Strictly? That's how I understand it. Whether or not it's performant
under PostgreSQLis another matter. :)

Michael Glaesemann
grzm myrealbox com


Re: when to use NULL and when to NOT NULL DEFAULT ''

From
David Garamond
Date:
Michael Glaesemann wrote:
>>> In any case, one would never use NULL. Either the domain includes a
>>> value for all possible values (including N/A) or you set up the db
>>> schema appropriately.
>>
>> Hm, that can be painful. What if I have ten optional attributes;
>> separate them to ten different tables?
>
> Strictly? That's how I understand it.

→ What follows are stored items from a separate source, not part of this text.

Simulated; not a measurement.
{"formula": "ScCu2", "space_group": "I4/mmm", "property": "relaxed structure and ground state", "method": {"name": "vdW-DF-cx", "program": "VASP 6.6.1", "in_general": "The crystal is relaxed with density functional theory in VASP, a plane-wave PAW code, using vdW-DF-cx, a nonlocal van der Waals functional, with spin. DFT starts from a learned potential's guess (PET-MAD or PET-OMat) where that lies near the starting structure, and from the starting structure too where the guess goes far. A few collinear magnetic orders are tried wherever a moment survives, and the relaxation keeps the starting symmetry unless such an order lowers it. All this is at 0 K, for perfectly ordered crystals, without zero-point energy, spin–orbit coupling or a Hubbard U. VASP gives the energies, forces and stresses, and our own optimiser moves the atoms and the cell, with the stress corrected for the finite cutoff."}, "values": {"volume_Å3_per_atom": 14.67, "density_g_per_cm3": 6.49, "formation_energy_eV_per_atom": -0.273, "band_gap_eV": 0.0, "magnetic_order": "none"}, "structure": {"cell": {"a": 3.266, "c": 8.254}, "sites": [["Sc", "2a", 0, 0, 0], ["Cu", "4e", 0, 0, 0.3266]], "relaxed_in": "vdW-DF-cx", "starting_structure": "a calculated one from the Materials Project", "before_relaxation": {"space_group": "I4/mmm", "cell": {"a": 3.276, "c": 8.326}, "sites": [["Sc", "2a", 0, 0, 0], ["Cu", "4e", 0, 0, 0.3262]]}}, "notes_on_the_results": {"notes": ["Relaxed ScCu₂: space group I4/mmm, 3 atoms in the primitive cell, 14.67 Å³ per atom, 6.49 g/cm³", "Neighbours: Sc has 10 Cu (2 at 2.70 and 8 at 2.72 Å) and 4 Sc at 3.27 Å. Cu has 5 Cu (4 at 2.63 and 1 at 2.86 Å) and 5 Sc (1 at 2.70 and 4 at 2.72 Å).", "Formation energy: −0.273 eV per atom, from hcp Sc (space group P6_3/mmc) and fcc Cu (space group Fm-3m).", "Magnetism: no moments. No lower state came from starting with parallel spins.", "Band gap (vdW-DF-cx): none, so it is a metal. The density of states at the Fermi level, averaged over about 0.1 eV, is 0.39 per eV per atom."]}, "run_times": {"this_calculation": ["VASP, vdW-DF-cx single point, 3 runs (3 atoms, light settings): from 21 s (128 k-points, spin-polarised) to 39 s (512 k-points, spin-polarised) on 16 vCPUs, summing to 82 s.", "The learned potential PET-OMat, finite-difference Hessian to precondition DFT's relaxation, 2 runs (3 atoms): 8 to 10 s each on 4 vCPUs (Intel Xeon).", "VASP, vdW-DF-cx relaxation, 2 runs (3 atoms, 3 steps): 79 s (512 k-points) and 2.5 min (3,087 k-points) on 16 vCPUs (Intel Xeon).", "VASP, vdW-DF-cx single point with band energies (3 atoms, 972 k-points, bands at 210 k-points): 42 s on 16 vCPUs (Intel Xeon).", "Together these used 95 vCPU-minutes."]}}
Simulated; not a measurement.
{"formula": "Tl6MnCl8", "space_group": "Fm-3m", "property": "band gap", "method": {"name": "HSE06, without phonons or spin–orbit coupling, but for the values that name the coupling", "program": "dft", "known_error": "In our tests on 44 magnetic insulators of 3d metals, HSE06 missed the measured gap, mostly an edge of absorption, by 0.7 eV on average, and was usually too wide."}, "notes": ["Excitations within a partly filled d shell can absorb light far below this gap.", "That is with the moments along c, and is only an estimate, since a magnet's band edges may be other states in the two methods.", "The remaining notes are on the crystal's structure and ground state.", "r²SCAN+U+rVV10 can choose the wrong magnetic order, or give one to a crystal that really has none."], "caution": "The crystal's structure or ground state is in some doubt; see the notes after the results.", "structure": {"cell": {"a": 12.555}, "sites": [["Tl", "24d", 0, 0.25, 0.25], ["Mn", "4a", 0, 0, 0], ["Cl", "8c", 0.25, 0.25, 0.25], ["Cl", "24e", 0.2053, 0, 0]], "relaxed_in": "r²SCAN+U+rVV10 (U = 1.7 eV on Mn)", "starting_structure": "a calculated one, made by putting other elements into a structure from the Materials Project or the Crystallography Open Database and relaxing it with the learned potential PET-OMat"}, "values": {"band_gap_eV": 3.22, "gap_type": "direct", "valence_top_at": "Γ", "conduction_bottom_at": "Γ", "least_direct_gap_eV": 3.22, "band_gap_with_spin_orbit_eV": 3.0, "sizes_of_the_largest_moments_within_atomic_spheres_μB": {"Mn": 4.53}}, "ground_state": {"method": "r²SCAN+U+rVV10", "program": "dft", "energy_above_hull_meV_per_atom": 55, "band_gap_eV": 2.71, "band_gap_with_spin_orbit_eV": 2.5, "magnetic_order": "ferromagnetic", "kind_of_order_is_decided_in_this_method": false}, "notes_on_the_results": {"notes": ["Both edges belong to the majority spin.", "The gap with spin–orbit coupling is HSE06's, less the 0.22 eV that the coupling takes from the gap in r²SCAN+U+rVV10 on this structure.", "The remaining notes are on the crystal's structure and ground state.", "The magnetic order is undecided, since the lowest states are too close to rank with confidence. The spins lie 8.9 Å or more apart and hardly couple, so they would be paramagnetic at all but the lowest temperatures.", "The gap depends on the order: in r²SCAN+U+rVV10 and on the same k-points, another state, with opposed spins and no net moment, has a gap that is 0.07 eV wider."]}, "run_times": {"this_property": ["HSE06 single point (15 atoms, 16 k-points, spin-polarised): 14 s on 16 vCPUs (AMD EPYC)."]}}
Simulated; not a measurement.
{"formula": "ZrMnNi6", "space_group": "P4/mmm", "property": "orbital make-up of the electronic states", "method": {"name": "r²SCAN, with Löwdin's projections of the states", "program": "our DFT code", "known_error": "In our tests on 61 crystals, our DFT code and VASP agreed within 0.05 eV on a centre and 1 point on a share nine times in ten, but another choice of orbitals often changes a share by 10 to 60% of itself, and typically moves a centre by 0.1 eV, or by 0.3 for an early metal's d and 0.7 for a metal's p."}, "notes": ["Our DFT code projects the states on free atoms' orbitals, made orthogonal by Löwdin's method, and our own script averages over energy, so counts and shares are approximate.", "A shell's centre is the mean energy of the middle 80% of its filled states, over all its element's atoms, and its marks are the means around their 10% and 90% points. Its count includes its share of the bonds, so a formally empty shell has one too.", "Energies are from the Fermi level, and states are counted down to −12 eV, or −17 for Zr 4d. A shell may have gaps between its marks, so its centre is a mean and needn't be a level. Weight in a distant band can pull a mark far out, and the centre too.", "Densities of states are of both spins, and are converged to about 5%, except beside narrow peaks and in dips. Those at the Fermi level are averaged over about 0.1 eV, so beside a steep edge they take in its tail.", "The rest of the states lies in shells that aren't named, such as most elements' outer s, or in no orbital, as between the atoms. Most metals' empty p shells aren't projected on, so their neighbours' counts and shares take in part of that weight.", "The remaining notes are on the crystal's structure and ground state.", "r²SCAN can give a metal moments that are too large, or that the real one lacks, and can choose the wrong order."], "values": {"filled_shells": {"Zr 4d": {"electrons_per_atom": 3.3, "centre_eV": -3.14, "lower_mark_eV": -4.9, "upper_mark_eV": -1.0}, "Mn 3d": {"electrons_per_atom": 5.7, "centre_eV": -2.67, "lower_mark_eV": -4.6, "upper_mark_eV": -0.8}, "Ni 3d": {"electrons_per_atom": 8.8, "centre_eV": -2.09, "lower_mark_eV": -3.8, "upper_mark_eV": -0.8}}, "states_at_the_fermi_level_per_eV_per_atom": 0.54, "mean_states_per_eV_per_atom_in_ranges_from_the_fermi_level": {"−1.5 to 0 eV": 1.72, "−0.3 to 0 eV": 0.54, "0 to 0.3 eV": 0.56, "0 to 1.5 eV": 0.55}, "shares_at_the_fermi_level_percent": {"Ni 3d": 80, "Zr 4d": 5, "Mn 3d": 4, "the rest": 11}, "states_at_the_fermi_level_per_eV_per_atom_of_its_element": {"Zr 4d": 0.2, "Mn 3d": 0.19, "Ni 3d": 0.57}}, "structure": {"cell": {"a": 3.654, "c": 7.232}, "sites": [["Zr", "1a", 0, 0, 0], ["Mn", "1b", 0, 0, 0.5], ["Ni", "1c", 0.5, 0.5, 0], ["Ni", "1d", 0.5, 0.5, 0.5], ["Ni", "4i", 0, 0.5, 0.2622]], "relaxed_in": "r²SCAN", "starting_structure": "a guess, made by putting other elements into a known structure and scaling its cell"}, "ground_state": {"method": "r²SCAN", "program": "our DFT code", "energy_above_hull_meV_per_atom": 46, "magnetic_order": "ferromagnetic"}, "notes_on_the_results": {"notes": ["Within 1.5 eV of the Fermi level the density of states, per eV and atom and averaged over about 0.1 eV, is highest (2.98) at the lower end of that range. Within 1.5 eV of the Fermi level it is lowest (0.12) at +0.55 eV."]}, "run_times": {"this_property": ["Our DFT code, r²SCAN single point with density of states (8 atoms, 500 k-points, 2,916-point k-mesh for the density of states, spin-polarised): 35 s on 16 vCPUs (AMD EPYC)."]}}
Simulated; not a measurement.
{"formula": "La3P2O", "space_group": "Pnma", "property": "Bader charges", "method": {"name": "r²SCAN, with Bader's analysis of the density", "program": "our DFT code", "known_error": "In our tests on over 100 crystals, our DFT code's and VASP's mean charges of an element differed by 0.01 e in the median, and by about 0.3 e at most, in perchlorates, where our DFT code's match a calculation with all the electrons."}, "notes": ["Sites are numbered by element in the order of the structure's list, and are given only where an element's atoms differ by 0.05 e or more.", "A Bader charge is not an oxidation state: in a salt it's usually smaller, and in an alloy it also counts how the atoms share the space.", "Our own script averages the atoms' charges, and gives any maximum of the density on a bond between two like atoms of a non-metal or metalloid to those atoms.", "Electrons between the atoms, as in an electride, count as an atom's unless the density has a maximum there."], "structure": {"cell": {"a": 11.718, "b": 4.183, "c": 12.23}, "sites": [["La", "4c", 0.0635, 0.25, 0.1345], ["La", "4c", 0.2275, 0.25, 0.8063], ["La", "4c", 0.3753, 0.25, 0.0672], ["P", "4c", 0.3205, 0.25, 0.4902], ["P", "4c", 0.496, 0.25, 0.8123], ["O", "4c", 0.2479, 0.25, 0.2111]], "relaxed_in": "r²SCAN", "starting_structure": "a calculated one from the Alexandria database"}, "values": {"mean_charges_e": {"La": 1.69, "P": -1.85, "O": -1.37}, "charges_of_unlike_sites_e": {"La1": 1.68, "La2": 1.76, "La3": 1.62}, "mean_basin_volumes_Å3": {"La": 22.7, "P": 34.0, "O": 13.6}}, "ground_state": {"method": "r²SCAN", "program": "our DFT code", "energy_above_hull_meV_per_atom": 53, "magnetic_order": "none"}, "run_times": {"this_property": ["Our DFT code, r²SCAN single point with Bader charges (24 atoms, 144 k-points): 36 s on 16 vCPUs (Intel Xeon)."]}}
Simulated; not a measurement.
{"formula": "NaLiZnS2", "space_group": "P3m1", "property": "refractive index and optical absorption", "method": {"name": "r²SCAN by independent particles, moved to HSE06's gap, without excitons, local fields, phonons or spin–orbit coupling", "program": "dft", "known_error": "In our tests on 54 crystals with direct gaps over 1.2 eV, it missed the refractive index measured below the gap by 3% on average, while Abbe numbers were about a quarter too high, and absorption near the edge was often only half the measured."}, "notes": ["The onsets share the error of HSE06's gap. In our tests on 150 semiconductors to which it gave 1 to 4 eV, HSE06 missed the measured gap by 0.3 eV on average, and was up to about 1 eV too narrow in ionic ones.", "The remaining notes are on the crystal's structure and ground state.", "The gap in r²SCAN is typically 20 to 30% too narrow, by our tests."], "structure": {"cell": {"a": 3.944, "c": 6.753}, "sites": [["Na", "1a", 0, 0, 0], ["Li", "1b", "1/3", "2/3", 0.3314], ["Zn", "1c", "2/3", "1/3", 0.5883], ["S", "1b", "1/3", "2/3", 0.7103], ["S", "1c", "2/3", "1/3", 0.2469]], "relaxed_in": "r²SCAN", "starting_structure": "a calculated one from the Materials Project"}, "values": {"refractive_index_at_long_wavelengths": 2.1, "electronic_permittivity": 4.4, "refractive_index_at_589_nm": 2.18, "birefringence_at_long_wavelengths": 0.005, "birefringence_at_589_nm": 0.001, "abbe_number": 18, "onset_of_direct_absorption_at_1_per_μm_eV": 3.14, "onset_above_band_gap_eV": 0.08, "onset_of_direct_absorption_at_10_per_μm_eV": 4.43, "direct_absorption_at_589_nm_per_μm": 0, "efficiency_of_an_ideal_solar_cell_0.5_μm_thick_by_direct_absorption_percent": 3.0}, "ground_state": {"method": "r²SCAN", "program": "dft", "energy_above_hull_meV_per_atom": 0, "magnetic_order": "none"}, "notes_on_the_results": {"notes": ["Every transition is moved up by 0.59 eV, which makes the least direct gap 3.07 eV, as in HSE06. That is also its band gap.", "The transition across r²SCAN's least direct gap, at Γ, is allowed: its Kane energy 2|p|²/m is 2.70 eV, as a mean over polarisations (4.1 across c and 0.00 along c). That is summed over the 2 transitions within about 0.03 eV of the lowest.", "Some polarisation reaches 1 per μm at 3.11 eV, and at 3.36 eV all of them do, a spread of 0.25 eV. By axis, it is first reached at 3.11 eV across c and 3.36 eV along c.", "Up to 10 eV, the mean ε₂, smoothed by 0.1 eV, has peaks of 9.1 at 6.4 eV and 8.8 at 8.1 eV.", "Sunlight (AM1.5G) offers 1.5 mA/cm² above the band gap of 3.07 eV, of which a film 500 nm thick on a mirror, with no reflection at its front, absorbs 1.2. With only the radiative loss of a perfect absorber with that gap, a film's efficiency would be 3.0%."]}, "run_times": {"this_property": ["HSE06 single point (5 atoms, 144 k-points): 9 s on 16 vCPUs (AMD EPYC).", "r²SCAN single point with independent-particle optics (5 atoms, 196 k-points, 37 bands, k·p interpolation between the k-points): 17 s on 4 vCPUs (AMD EPYC).", "r²SCAN single point with independent-particle optics (5 atoms, 196 k-points, 1 k-point for the optics, 9 empty bands): 6 s on 4 vCPUs (AMD EPYC).", "Together these used 3.9 vCPU-minutes."]}}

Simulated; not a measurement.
{"formula": "BiNi2ScO6", "space_group": "R3", "property": "electronic permittivity and Born charges", "method": {"name": "HSE06 perturbation theory, with the ions held, on the structure from r²SCAN+U (U = 2.4 eV on Ni), in its magnetic order", "program": "dft", "known_error": "In our tests of HSE06 on 15 magnetic insulators, beside four in which it gave no value or didn't finish, the electronic permittivity was typically 6% from the measured one, and no crystal's mean error was much over 10%, except in two compounds of Eu, whose values were 20 and 51% too high."}, "notes": ["The indices and the reflectance, at normal incidence, hold well below the gap and above the vibrations, and the polarisability is by Clausius and Mossotti's relation. A single permittivity is a mean over directions, and the single index and the reflectance follow from the mean electronic permittivity. The principal indices are listed lowest first, and the birefringence is their spread.", "Tensors have x along a and y in the plane of a and b, and a Born tensor is that of the atom at its site's listed position, with a row for each direction of the field. An element's sites are numbered in the structure's order.", "The structure's stability wasn't tested in HSE06.", "The values leave out spin–orbit coupling.", "The remaining notes are on the crystal's structure and ground state.", "In our tests on oxides of divalent Mn or Ni, the gap in r²SCAN with a U was mostly too narrow, by up to 1.8 eV.", "r²SCAN+U can choose the wrong magnetic order, or give one to a crystal that really has none."], "structure": {"cell": {"a": 5.264, "c": 14.206}, "sites": [["Bi", "3a", 0, 0, 0], ["Ni", "3a", 0, 0, 0.2038], ["Ni", "3a", 0, 0, 0.7028], ["Sc", "3a", 0, 0, 0.4963], ["O", "9b", 0.0357, 0.6751, 0.7697], ["O", "9b", 0.0375, 0.3615, 0.2703]], "relaxed_in": "r²SCAN+U (U = 2.4 eV on Ni)", "starting_structure": "a calculated one from the Alexandria database"}, "values": {"electronic_permittivity": 4.96, "refractive_index": 2.23, "principal_refractive_indices": [2.192, 2.246, 2.246], "birefringence": 0.053, "reflectance_below_the_gap": 0.145, "electronic_polarisability_Å3_per_formula_unit": 15.4, "electronic_permittivity_tensor": [[5.04, 0, 0], [0, 5.04, 0], [0, 0, 4.81]], "born_charges_e": [{"site": "Bi", "mean": 4.82, "tensor": [[4.82, -0.26, 0], [0.26, 4.82, 0], [0, 0, 4.82]]}, {"site": "Ni1", "mean": 2.0, "tensor": [[1.91, -0.16, 0], [0.16, 1.91, 0], [0, 0, 2.2]]}, {"site": "Ni2", "mean": 1.9, "tensor": [[2.02, 0.07, 0], [-0.07, 2.02, 0], [0, 0, 1.67]]}, {"site": "Sc", "mean": 4.23, "tensor": [[4.24, 0.76, 0], [-0.76, 4.24, 0], [0, 0, 4.21]]}, {"site": "O1", "mean": -2.19, "tensor": [[-2.38, -0.32, 0.24], [-0.24, -2.02, 0.56], [0.27, 0.74, -2.19]]}, {"site": "O2", "mean": -2.12, "tensor": [[-2.16, -0.34, 0.6], [-0.13, -2.1, 0], [0.58, -0.02, -2.11]]}]}, "ground_state": {"method": "r²SCAN+U", "program": "dft", "energy_above_hull_meV_per_atom": 7, "magnetic_order": "ferrimagnetic"}, "notes_on_the_results": {"notes": ["The remaining notes are on the crystal's structure and ground state.", "Its opposed Ni moments are equal, as in an antiferromagnet, and it counts as ferrimagnetic only because no symmetry relates their sites."]}, "run_times": {"this_property": ["HSE06 single point (10 atoms, 50 k-points, spin-polarised): 23 s on 16 vCPUs (AMD EPYC).", "HSE06 DFPT permittivity and Born charges with their ground state (10 atoms, 50 k-points, further k-points of its own for the field's response, spin-polarised): 3.3 min on 16 vCPUs (AMD EPYC).", "Together these used 59 vCPU-minutes."]}}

Whether or not it's performant
> under PostgreSQLis another matter. :)

The relationists' SQL replacement had better have more convenient JOIN
syntax then. :-)

--
dave


Re: when to use NULL and when to NOT NULL DEFAULT ''

From
Michael Glaesemann
Date:
On Oct 8, 2004, at 11:11 PM, David Garamond wrote:

> The relationists' SQL replacement had better have more convenient JOIN
> syntax then. :-)

Personally I find the JOIN ... USING syntax quite convenient. More
robust domain support is another side to this issue.